» Prompt:
For this exercise, reproduce the entries below exactly, but only from the line containing "S3 Se2 Te1 Zn6" through the line containing "Ga2BP3 (space group", both included.

········

At the HSE06 on r²SCAN geometries level, an O atom (bonded to 1 In and 2 Ga; 2.51 Å from the defect) at interstitial H (charge -1; as H on metal; nearest metals In at 1.8 Å, Ga at 2.2 Å, Ga at 2.7 Å, Zn at 3.1 Å and In at 3.1 Å) in amorphous In-Ga-Zn-O (In:Ga:Zn = 1:2:1) (remark: such values missed their lab check; a learned potential made the glass; usually not the lowest form at this charge) shows a ¹⁷O quadrupole coupling constant (C_Q) of 4.59 MHz.
According to LAK on r²SCAN geometries, an O atom (bonded to 2 Ga and 1 Zn; 2.64 Å from the defect) at an O vacancy holding two H (charge +2; as one H on metal and a hydroxyl; the missing O was bonded to 1 In, 1 Ga and 1 Zn; nearest metals Zn at 1.9 Å, In at 2.1 Å, Ga at 2.7 Å, Zn at 3.4 Å and Zn at 3.4 Å) in low-density a-InGaZnO4 (ρ = 5.53 g/cm³) (remark: such values missed their lab check; a learned potential made the glass) has a ¹⁷O quadrupole coupling constant (C_Q) of 5.54 MHz.
At the HSE06 on r²SCAN geometries level, an O atom (bonded to 4 In; to 3 In without the defect; 3.51 Å from the defect) at interstitial H (charge -1; as a hydroxyl; nearest metals In at 2.7 Å, In at 2.9 Å, In at 2.9 Å, In at 3.0 Å and In at 3.2 Å) in amorphous In2O3 (remark: such values missed their lab check; a learned potential made the glass; the structure isn't a minimum in HSE06; it may ionize in a larger cell; metals trap two of the electrons, and in HSE06 such forms are almost never as stable as charge +1; includes a lasting rearrangement of the glass) shows a ¹⁷O quadrupole coupling constant (C_Q) of -3.30 MHz.
At the LAK on r²SCAN geometries level, an O atom (bonded to 3 In and 1 Ga; 2.57 Å from the defect) at an O vacancy (charge +2; the missing O was bonded to 2 In and 2 Ga; nearest metals Ga at 2.0 Å, In at 2.4 Å, In at 3.0 Å, Ga at 3.1 Å and In at 3.3 Å) in amorphous In-Ga oxide (In:Ga = 1:5) (remark: such values missed their lab check; a learned potential made the glass; includes a lasting rearrangement of the glass; the sign means little, as η is near 1) shows a ¹⁷O quadrupole coupling constant (C_Q) of -3.25 MHz.
At the HSE06 on r²SCAN geometries level, an O atom (bonded to 3 In and 1 Ga; 3.37 Å from the defect) at an O vacancy (charge 0; the missing O was bonded to 3 In and 1 Ga; nearest metals In at 1.7 Å, In at 2.0 Å, Ga at 2.2 Å, In at 2.7 Å and Ga at 3.3 Å) in amorphous In-Ga oxide (In:Ga = 2:1) (remark: such values missed their lab check; a learned potential made the glass; includes a lasting rearrangement of the glass) shows a ¹⁷O quadrupole coupling constant (C_Q) of 2.32 MHz.
According to r2SCAN, an O atom (neighbours Ga at 1.83 Å (which has 4 O), Zn at 1.92 Å (4 O), Zn at 1.98 Å (3 O); 2.83 Å from the defect) at interstitial H (charge -1; as H on metal; nearest metals Zn at 1.6 Å, In at 2.0 Å, In at 2.4 Å, Zn at 2.8 Å and Ga at 3.7 Å) in amorphous In-Ga-Zn-O (In:Ga:Zn = 2:1:1) (remark: such values missed their lab check; a learned potential made the glass; usually not the lowest form at this charge; includes a lasting rearrangement of the glass) has a ¹⁷O quadrupole coupling constant (C_Q) of 5.56 MHz and a quadrupole asymmetry parameter η of 0.73.
At the r2SCAN level, an O atom (bonded to 3 In; 3.55 Å from the defect) at an O vacancy (charge 0; the missing O was bonded to 3 In; nearest metals In at 1.5 Å, In at 1.9 Å, In at 2.9 Å, In at 3.5 Å and In at 3.7 Å) in amorphous In-Ga-Zn oxide (In:Ga:Zn = 4:1:1) (remark: such values missed their lab check; a learned potential made the glass; the structure isn't a minimum in HSE06) shows a ¹⁷O quadrupole coupling constant (C_Q) of 4.44 MHz and a quadrupole asymmetry parameter η of 0.37.
According to LAK on r²SCAN geometries, an O atom (bonded to 2 Ga and 1 Zn; 3.46 Å from the defect) at an O vacancy holding one H (charge -1; as H on metal; the missing O was bonded to 3 Ga; nearest metals Ga at 1.4 Å, In at 2.1 Å, Zn at 2.4 Å, Ga at 3.3 Å and Ga at 3.4 Å) in amorphous In-Ga-Zn-O (In:Ga:Zn = 1:3:2) (remark: such values missed their lab check; a learned potential made the glass; metals trap two of the electrons, and in HSE06 such forms are almost never as stable as charge +1) has a ¹⁷O quadrupole coupling constant (C_Q) of 5.14 MHz.
According to r2SCAN, an O atom (bonded to 2 In and 1 Ga at 1.89 to 2.09 Å) in amorphous In-Ga-Zn-O (In:Ga:Zn = 2:2:1) (defect-free, quenched sample 6) (remark: such values missed their lab check; a learned potential made the glass) has a ¹⁷O quadrupole coupling constant (C_Q) of 4.73 MHz and a quadrupole asymmetry parameter η of 0.29.
At the r2SCAN level, an O atom (bonded to 2 Ga and 1 Zn; 3.30 Å from the defect) at interstitial H (charge +1; as a hydroxyl; nearest metals In at 2.5 Å, Zn at 2.5 Å, Zn at 2.5 Å, Ga at 2.9 Å and In at 3.2 Å) in amorphous In-Ga-Zn-O (In:Ga:Zn = 1:1:2) (remark: such values missed their lab check; a learned potential made the glass) shows a ¹⁷O quadrupole coupling constant (C_Q) of 5.05 MHz and a quadrupole asymmetry parameter η of 0.07.
According to r²SCAN with semicore states, an O atom (bonded to 2 In and 1 Zn at 1.94 to 2.19 Å) in non-crystalline In-Zn oxide of metal composition In:Zn = 1:3 (defect-free, quenched sample 2) (remark: such values missed their lab check; a learned potential made the glass) has a ¹⁷O quadrupole coupling constant (C_Q) of 2.84 MHz.
According to r2SCAN, an O atom (bonded to 3 In and 1 Zn; 3.54 Å from the defect) at interstitial H (charge -1; as H on metal; nearest metals In at 1.8 Å, In at 2.0 Å, Ga at 2.1 Å, In at 2.6 Å and In at 3.5 Å) in amorphous In-Ga-Zn-O (In:Ga:Zn = 4:2:3) (remark: such values missed their lab check; a learned potential made the glass; usually not the lowest form at this charge; the sign means little, as η is near 1) has a ¹⁷O quadrupole coupling constant (C_Q) of 2.83 MHz and a quadrupole asymmetry parameter η of 0.94.
According to LAK on r²SCAN geometries, an O atom (bonded to 4 Zn; 3.45 Å from the defect) at interstitial H (charge -1; as a hydroxyl; nearest metals Zn at 2.3 Å, In at 2.6 Å, In at 2.8 Å, Zn at 2.9 Å and In at 2.9 Å) in amorphous In-Ga-Zn oxide (In:Ga:Zn = 5:1:6) (remark: such values missed their lab check; a learned potential made the glass; it may ionize in a larger cell; metals trap two of the electrons, and in HSE06 such forms are almost never as stable as charge +1) has a ¹⁷O quadrupole coupling constant (C_Q) of 2.87 MHz.
According to r2SCAN, an O atom (bonded to 1 In and 3 Zn; 3.28 Å from the defect) at interstitial H (charge +1; as a hydroxyl; nearest metals Zn at 2.3 Å, In at 2.3 Å, Zn at 2.4 Å, Ga at 2.7 Å and Zn at 3.0 Å) in amorphous In-Ga-Zn-O (In:Ga:Zn = 2:1:3) (remark: such values missed their lab check; a learned potential made the glass) has a ¹⁷O quadrupole coupling constant (C_Q) of -2.61 MHz and a quadrupole asymmetry parameter η of 0.72.
According to LAK on r²SCAN geometries, an O atom (bonded to 3 In; 2.96 Å from the defect) at an O vacancy holding two H (charge 0; as two H on metals; the missing O was bonded to 2 In, 1 Ga and 1 Zn; nearest metals Zn at 1.9 Å, In at 2.2 Å, Ga at 2.3 Å, In at 2.6 Å and Zn at 3.1 Å) in amorphous In-Ga-Zn oxide (In:Ga:Zn = 2:1:2) (remark: such values missed their lab check; a learned potential made the glass; includes a lasting rearrangement of the glass) has a ¹⁷O quadrupole coupling constant (C_Q) of 5.14 MHz.
According to LAK on r²SCAN geometries, an O atom (bonded to 4 In; 3.28 Å from the defect) at an O vacancy (charge 0; the missing O was bonded to 1 In and 2 Zn; nearest metals In at 1.7 Å, Zn at 1.7 Å, Zn at 2.6 Å, In at 3.5 Å and In at 3.6 Å) in amorphous In-Zn oxide (In:Zn = 5:1) (remark: such values missed their lab check; a learned potential made the glass) has a ¹⁷O quadrupole coupling constant (C_Q) of -2.17 MHz.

| Formula | Space group | System | Functional | Remark | Result | measured |
|---|---|---|---|---|---|---|
| (101)-oriented tetragonal Ti₆C₂N surface | P4₂/mnm | 8.7 Å thick film | HSE | - | theoretical bandgap 0.0 eV | - |
| tetragonal FeAlGe | I4mm | - | mBEEF | - | density of states within about 0.4 eV of the Fermi energy 0.174 states/eV per atom; near-E_F spin polarization 96.57 %; largest local magnetic moment (spin contribution) 1.234 μB | - |
| Mg2Pb3S4Se | R-3m | (11-20) surface, 6.0 Å film | r²SCAN | - | theoretical minimum direct energy gap 0.467 eV | - |
| trigonal ordered Hf₄.₅Zr₆.₅TaN₁₂ | P31m | close dopant pair | r²SCAN | - | unit-cell edge length a 5.455 Å; lattice parameter c 21.88 Å; minimum distance between the two tantalum atoms 3.150 Å | - |
| monoclinic CsAuCdSe₂ | C2/m | neutral vacant Au site, periodic cell with 30 atoms | r²SCAN | doubtful | net spin magnetization integrated over the cell 0.436 μB; largest local magnetic moment (spin contribution) 0.108 μB | - |
| HfNb4N5 | I4/m | (100) surface, 14.1 Å film | HSE | - | theoretical bandgap 0.0 eV | - |
| ScHfAg4 | P4/mmm | neutral Ag-on-Sc antisite, 24-atom cell, from the pure elements | LDA | doubtful: it includes the strain energy of another functional's geometry | defect formation enthalpy ΔH_f 1.9 eV | - |
| (001)-oriented monoclinic NiCu₂Sn₄ surface | C2/m | 15.4 Å thick film | r²SCAN | - | E_vac − E_F 4.2 eV | - |
| roquesite (CuInS₂) | - | - | SOGGA11-X | - | theoretical largest E_g near the Fermi energy 3.203 eV; theoretical HOMO-LUMO energy gap ΔE_HL 3.203 eV | band gap = 1.5 eV (optical absorption and thermoreflectance) |
| orthorhombic FrTl₂F₇ | Cmmm | neutral vacant F site (2-fold site), 30-site supercell, all Δμ = 0 relative to the elemental phases | HSE | doubtful: it includes the strain energy of another functional's geometry | defect formation enthalpy ΔH_f 3.1 eV | - |
| (112̄0)-oriented trigonal Hf₂TiSiC₄ surface | P3m1 | 5.1 Å thick film | GGA-PBEsol | - | EA 2.8 eV | - |
| Zr3PdNi3As4 | Pm | neutral As vacancy (next to 2 Ni, 2 Pd and 3 Zr), 33-atom cell, from the pure elements | LDA | doubtful: it includes the strain energy of another functional's geometry | defect formation enthalpy ΔH_f 3.6 eV | - |
| orthorhombic Sc₃RhNi₂Si₃ | Amm2 | - | LAK | - | density of states within about 0.4 eV of the Fermi energy 0.460 states/eV per atom | - |
| Cs2Pb2STe2 | C2/m | (010) surface, 7.9 Å film | GGA-PBEsol | - | valence band maximum below the vacuum level 4.1 eV | - |
| monoclinic ordered CdGeP₁.₅As₀.₅ | C2 | - | GGA-PBEsol | - | bulk modulus B 70 GPa | - |
| CoGe2 | C2/m | - | r²SCAN | - | density of states within about 0.2 eV of the Fermi energy 0.459 states/eV per atom | - |
| tetragonal V₄Cr₅ | I4/mmm | - | GGA-PBEsol | - | density of states within about 0.2 eV of the Fermi energy 0.721 states/eV per atom | - |
| monoclinic ZrS₃ | P2₁/m | freestanding sheet, layer count 2 | rVV10 | - | EA 5.0 eV | - |
| tetragonal HgZn₅Te₆ | P4̄m2 | - | HSE | - | theoretical largest E_g near the Fermi energy 1.645 eV; theoretical HOMO-LUMO energy gap ΔE_HL 1.645 eV | - |
| monoclinic ordered TaSe₀.₂₅S₁.₇₅ | Pm | - | vdW-DF-cx | doubtful: it includes the strain energy of another functional's geometry | TaSe₂–TaS₂ mixing energy (R3m endmembers as reference) 1.737 meV per atom | - |
| NpSi2 | C2/c | neutral Si interstitial, 24-atom cell, Si-rich | GGA-PBEsol | - | defect formation enthalpy ΔH_f 2.4 eV | - |
| hexagonal Nb₃S₄ | P6₃/m | substitutional F on the S site (6-fold site), 1 out of 16 | TM | - | density of states within about 0.4 eV of the Fermi energy 0.440 states/eV per atom | - |
| rhombohedral ordered Ge₂Sn₀.₅Si₀.₅N₄ | R3m | - | GGA-PBEsol | - | conduction-band effective mass 0.41 m_e | - |
| Au4Ag5In | - | (100) film, about 7 Å thick (on the ordered crystal's own axes), with Li for the outermost Ag | LDA | doubtful | density of states within about 0.2 eV of the Fermi energy 0.245 states/eV per atom | - |
| (110)-oriented orthorhombic CuPtSb surface | Cmce | 9.8 Å thick film | r2SCAN+D3(BJ) | - | density of states within about 0.2 eV of the Fermi energy 0.416 states/eV per atom | - |
| spinel Ni₂GeO₄ | - | substitutional Bi on the Ni site, 1 out of 8 | r2SCAN+rVV10 | doubtful: it includes the strain energy of another functional's geometry | ΔE_sub 3.6 eV | - |
| TaV₅W₆ | - | thin (001)-oriented layer, film thickness ~13 Å, {110}-oriented with respect to the parent cubic axes, Hf in place of the outermost V | HISS | - | theoretical bandgap 0.0 eV | - |
| V₅W₄Ru | - | thin (101)-oriented layer, film thickness ~9 Å, {510}-oriented with respect to the parent cubic axes, Nb in place of the outermost V | HISS | - | theoretical bandgap 0.0 eV | - |
| Ca2MgNi2 | P4/mbm | neutral Ni vacancy, 30-atom cell, from the pure elements | MACE-MPA-0 (machine-learned potential) | - | defect formation enthalpy ΔH_f 0.3 eV | - |
| cubic ZrFeNi₄ | F4̄3m | - | LAK | - | density of states within about 0.4 eV of the Fermi energy 0.687 states/eV per atom; near-E_F spin polarization -48.48 %; largest local magnetic moment (spin contribution) 3.290 μB | - |
| (001)-oriented γ-MnO₂ surface | C2/m | 15.0 Å thick film | HSE | not the ground state | valence band maximum below the vacuum level 8.5 eV | - |
| fluorite-type PtSn₂ | Fm3̄m | substitutional Ag on the Sn site, 1 out of 16 | GGA-PBEsol | doubtful | ΔE_sub 0.4 eV | - |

Calculated properties

Within PBEsol, Mn4 Ti1 Zr1 (space group F-43m, cubic) is found to have an incompressibility of 211 GPa.

Within HSE06, Au3 Na1 Se4 Zr1 (space group P-43m, cubic) is found to have a calculated minimum vertical band gap of 1.206 eV.

sodium fluoride (space group I4/mmm, tetragonal) was studied in r2SCAN+rVV10 (remark: doubtful: two programs disagree under rVV10), where its mean nearest-neighbour distance equals 2.236 angstrom, its lattice parameter c equals 12.66 angstrom and its Na-site bond distance averaged over the first neighbor shell equals 2.236 angstrom.

K2 Li2 Se1 Te1 (space group P4mm, tetragonal) (under uniaxial strain of +2.4% in the [110] direction) was studied in r2SCAN+D3(BJ), where its total (electronic + ionic) dielectric constant equals 8.0.

Within PBEsol, La1 Ru1 (space group P6₃/mmc, hexagonal) is found to have a softest optical mode frequency at q = 0 (negative if unstable) of 50.78 cm^-1, a ρ_ph(300 K) in the ab plane of 58.17 μΩ-cm, a c-axis resistivity due to electron-phonon scattering at 300 K of 6.484 μΩ-cm, a total EPC strength λ of 0.548 and a mean free path of electrons at 300 K of 7.927 nm.

AlB2P2Sb (space group P3m1) was studied in r2SCAN, where its enthalpy of formation equals -0.07 eV per atom.

Within r2SCAN, Cs2 F5 Sb1 (space group Cmcm, orthorhombic) is found to have a cell volume per atom of 21.3 Å³/atom.

S3 Se2 Te1 Zn6 (space group P3m1, trigonal) was studied in r2SCAN, where its enthalpy of formation equals -0.83 eV per atom.

Ga2BP3 (space group Imm2) was studied in HSE06, where its CBM effective mass equals 0.33 m0.

Within HSE06, Al5 Cu1 Mo2 (space group P4/mmm, tetragonal) is found to have a calculated band gap of 0.00 eV.

Within TM, Co1 F6 Lu1 (space group R-3, rhombohedral) is found to have a net magnetization of 0.50 μB per atom.

Within SOGGA, Br1 Cl1 O2 Sc2 (space group P4mm, tetragonal) is found to have a Hill shear modulus of 22.35 GPa, an E_VRH of 54.62 GPa, a second-order elastic constant C11 of 171.1 GPa, a second-order elastic constant C12 of 44.32 GPa and a second-order elastic constant C13 of 7.69 GPa.

Within r2SCAN+D4, Br3F (space group Cmc21) (at 6 GPa) is found to have a calculated minimum vertical band gap of 1.698 eV.

vanadium monosulfide (space group Pnma, orthorhombic) (under +1.5% shear between [001] and [100]) was studied in PET-OMAD-S (machine-learned potential), where its strain energy E_s equals 1.390 meV per atom and its shear stress τ equals 2.290 GPa.

Cd4 Mg1 Te5 (space group I-4m2, tetragonal) was studied in r2SCAN, where its CBM effective mass equals 0.12 m0.

cubic spinel cadmium indate was studied in r2SCAN, where its average lattice thermal conductivity at 300 K equals 16.52 W m⁻¹ K⁻¹ and its Tr(κ_L)/3 at 300 K with zero isotopic mass variance equals 16.65 W m⁻¹ K⁻¹.

Au1 Cu1 Ge2 La2 (space group P3m1, trigonal) was studied in r2SCAN, where its DOS within ~0.2 eV of E_F equals 0.355 states/eV per atom, its polarization-averaged intraband plasma energy equals 1.522 eV, its basal-plane Drude plasma energy ħω_p equals 1.786 eV, its ρ_0λ averaged over transport directions equals 78.91 10⁻¹⁶ Ω m² and its resistivity–mean free path product in the basal plane equals 59.19 10⁻¹⁶ Ω m².

Ir4PdAuZn6 (space group I4/mmm) was studied in r2SCAN, where its volumetric mass density equals 14.60 g/cm³, its mean nearest-neighbour distance equals 2.599 angstrom, its length of lattice vector a equals 4.309 angstrom, its lattice parameter c equals 17.95 angstrom, its average distance between Au and its 14 nearest neighbours equals 2.829 angstrom and its average distance between Pd and its 14 nearest neighbours equals 2.830 angstrom.

Ga1 Hf3 Ru2 (space group P4/mmm, tetragonal) was studied in HSE06, where its calculated band gap equals 0.00 eV.

Within mBEEF, Pb3SnTi2O9 (space group P4mm) is found to have a directional harmonic mean hole mass ⟨1/m_h*⟩⁻¹ of 0.750 m0.

Within AM05, Ta3 W1 (space group Immm, orthorhombic) is found to have a DOS within ~0.4 eV of E_F of 1.074 states/eV per atom.

Within HSE06, Al1 N2 Sc1 (space group P4/nmm, tetragonal) is found to have a calculated band gap of 1.29 eV.

V4Rh4Zn3In (space group I4mm) was studied in PET-MAD-S 1.6 (machine-learned potential) (remark: doubtful: the cell is unstable against strain in DFT), where its incompressibility equals 127 GPa.

antifluorite lithia was studied in HSE06+BSE, where its ground-state direct-exciton binding energy equals 0.968 eV, its lowest bright exciton energy equals 6.145 eV and its real part of the complex refractive index at 589 nm with excitonic effects equals 1.825. When it is measured, the refractive index is 1.644 (cubic, at 589 nm, 298 K).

Crystal & Symmetry & Case & measured & Theory & Average lattice thermal conductivity at 300 K from the Boltzmann transport equation with a machine-learned potential [W/(m K)] & κL along the highest-κL direction (BTE, MLIP, 300 K) [W/(m K)] & Lattice contribution to the thermal conductivity at 300 K, minimized over direction (Boltzmann equation, ML interatomic potential) [W/(m K)] & κL,max/κL,min at 300 K (MLIP, BTE) & Mean phonon thermal conductivity κph at 300 K for isotopically pure material (Boltzmann transport, machine-learned force field) [W/(m K)] & Mode-averaged relative phonon linewidth ⟨Γ/ω⟩ (MLFF + BTE, 300 K) [%] \\
\hline
tetragonal CuInSi2P4 & I-4 & temperature: 300 & - & Boltzmann equation in PET-MAD, on a structure that the potential relaxed and DFT didn't & 15.34 & 15.75 & 14.54 & 1.08 & 15.43 & 0.9 \\
rhombohedral potassium lanthanum fluoride & R-3m & temperature: 300 & - & Boltzmann equation in PET-MAD, on a structure that the potential relaxed and DFT didn't & 3.17 & 3.96 & 1.59 & 2.50 & 3.17 & 4.6 \\
KCaBi & P4/nmm & temperature: 300 & - & Boltzmann equation in PET-MAD, on a structure that the potential relaxed and DFT didn't & 1.53 & 1.85 & 0.89 & 2.08 & 1.55 & 2.8 \\
KSbB2O6 & R-3 & temperature: 300 & - & Boltzmann equation in PET-MAD, on a structure that the potential relaxed and DFT didn't & 6.60 & 8.95 & 1.90 & 4.71 & 6.68 & 1.6 \\
monoclinic strontium fluoroberyllate & P21/c & temperature: 300 & - & Boltzmann equation in PET-MAD, on a structure that the potential relaxed and DFT didn't & 1.05 & 1.18 & 0.95 & 1.25 & 1.05 & 7.5 \\
ZnTiO3 & R3c & temperature: 300, grain: 20 & - & Boltzmann equation in PET-MAD, on a structure that the potential relaxed and DFT didn't & 5.07 & 5.48 & 4.86 & 1.13 & 5.11 & 3.5 \\
rhombohedral CoSc7I12 & R-3 & temperature: 300 & - & Boltzmann equation in PET-MAD, on a structure that the potential relaxed and DFT didn't & 0.78 & 1.04 & 0.65 & 1.60 & 0.78 & 2.9 \\
SrBe2P2 & I4/mmm & temperature: 300 & - & Boltzmann equation in PET-OMAD (on a structure that the potential relaxed and DFT didn't) & 4.60 & 5.60 & 2.80 & 2.01 & 4.70 & 3.3 \\
trigonal CaMg2As2 & P-3m1 & temperature: 300, grain: 50 & - & Boltzmann equation in PET-MAD, on a structure that the potential relaxed and DFT didn't & 6.61 & 7.17 & 5.49 & 1.31 & 6.70 & 1.1 \\
tetragonal Na4UO5 & I4/m & temperature: 300 & - & Boltzmann equation in PET-OMat, on a structure that the potential relaxed and DFT didn't & 4.44 & 5.71 & 3.80 & 1.50 & 4.44 & 4.3 \\
chalcopyrite cadmium germanium arsenide & - & temperature: 300, grain: 50 & thermal conductivity 4.2 W/(m K) (298 K) & Boltzmann equation in PET-MAD (on a structure that the potential relaxed and DFT didn't) & 8.20 & 8.30 & 8.10 & 1.03 & 8.30 & 1.2 \\
TlLaW2O8 & I-4 & temperature: 300 & - & Boltzmann equation in PET-MAD, on a structure that the potential relaxed and DFT didn't & 1.68 & 1.80 & 1.44 & 1.25 & 1.69 & 3.6 \\
tetragonal NaBa2CuO4 & P4/mmm & temperature: 300 & - & Boltzmann equation in PET-MAD (on a structure that the potential relaxed and DFT didn't) & 4.70 & 5.20 & 4.40 & 1.19 & 4.70 & 2.2 \\
orthorhombic RhAsS & Pmn21 & temperature: 300 & - & Boltzmann equation in PET-MAD, on a structure that the potential relaxed and DFT didn't & 36.19 & 42.02 & 28.46 & 1.48 & 36.32 & 0.3 \\
tetragonal LiCu2VS4 & P-42m & temperature: 300 & - & Boltzmann equation in PET-MAD, on a structure that the potential relaxed and DFT didn't & 6.26 & 8.61 & 1.57 & 5.48 & 6.31 & 2.3 \\
rhombohedral Cs3SbTe3 & R3m & temperature: 300 & - & Boltzmann equation in PET-MAD (on a structure that the potential relaxed and DFT didn't) & 0.30 & 0.50 & 0.20 & 2.06 & 0.30 & 4.6 \\
orthorhombic KCuPdO2 & Pnma & temperature: 300 & - & Boltzmann equation in PET-MAD, on a structure that the potential relaxed and DFT didn't & 1.93 & 3.36 & 0.60 & 5.62 & 1.96 & 4.3 \\
orthorhombic Na3CdSbTe & Pmc21 & temperature: 300 & - & Boltzmann equation in PET-MAD, on a structure that the potential relaxed and DFT didn't & 0.58 & 0.71 & 0.50 & 1.42 & 0.58 & 5.4 \\
trigonal MgPtTeO6 & P312 & temperature: 300, grain: 20 & - & Boltzmann equation in PET-MAD (on a structure that the potential relaxed and DFT didn't) & 14.50 & 19.10 & 5.40 & 3.52 & 14.80 & 1.1 \\
orthorhombic ScGaSe2S & Pmn21 & temperature: 300 & - & Boltzmann equation in PET-OMAD (on a structure that the potential relaxed and DFT didn't) & 5.40 & 8.50 & 2.70 & 3.16 & 5.50 & 1.4 \\
orthorhombic Fr3AgSi4 & Pmmn & temperature: 300 & - & Boltzmann equation in PET-MAD, on a structure that the potential relaxed and DFT didn't & 0.48 & 0.84 & 0.21 & 3.96 & 0.48 & 4.5 \\
orthorhombic Na2SiAs2 & Ibam & temperature: 300 & - & Boltzmann equation in PET-OMAD, on a structure that the potential relaxed and DFT didn't & 1.07 & 1.40 & 0.85 & 1.66 & 1.08 & 6.4 \\
hexagonal LiTcN2 & P63/mmc & temperature: 300 & - & Boltzmann equation in PET-MAD, on a structure that the potential relaxed and DFT didn't & 21.85 & 28.75 & 8.05 & 3.57 & 21.99 & 1.7 \\
rhombohedral LaDy3Ge3S12 & R3c & temperature: 300 & - & Boltzmann equation in PET-OMat, on a structure that the potential relaxed and DFT didn't & 0.43 & 0.61 & 0.34 & 1.76 & 0.43 & 4.4 \\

········

» Result of this exercise:
S3 Se2 Te1 Zn6 (space group P3m1, trigonal) was studied in r2SCAN, where its enthalpy of formation equals -0.83 eV per atom.

Ga2BP3 (space group Imm2) was studied in HSE06, where its CBM effective mass equals 0.33 m0.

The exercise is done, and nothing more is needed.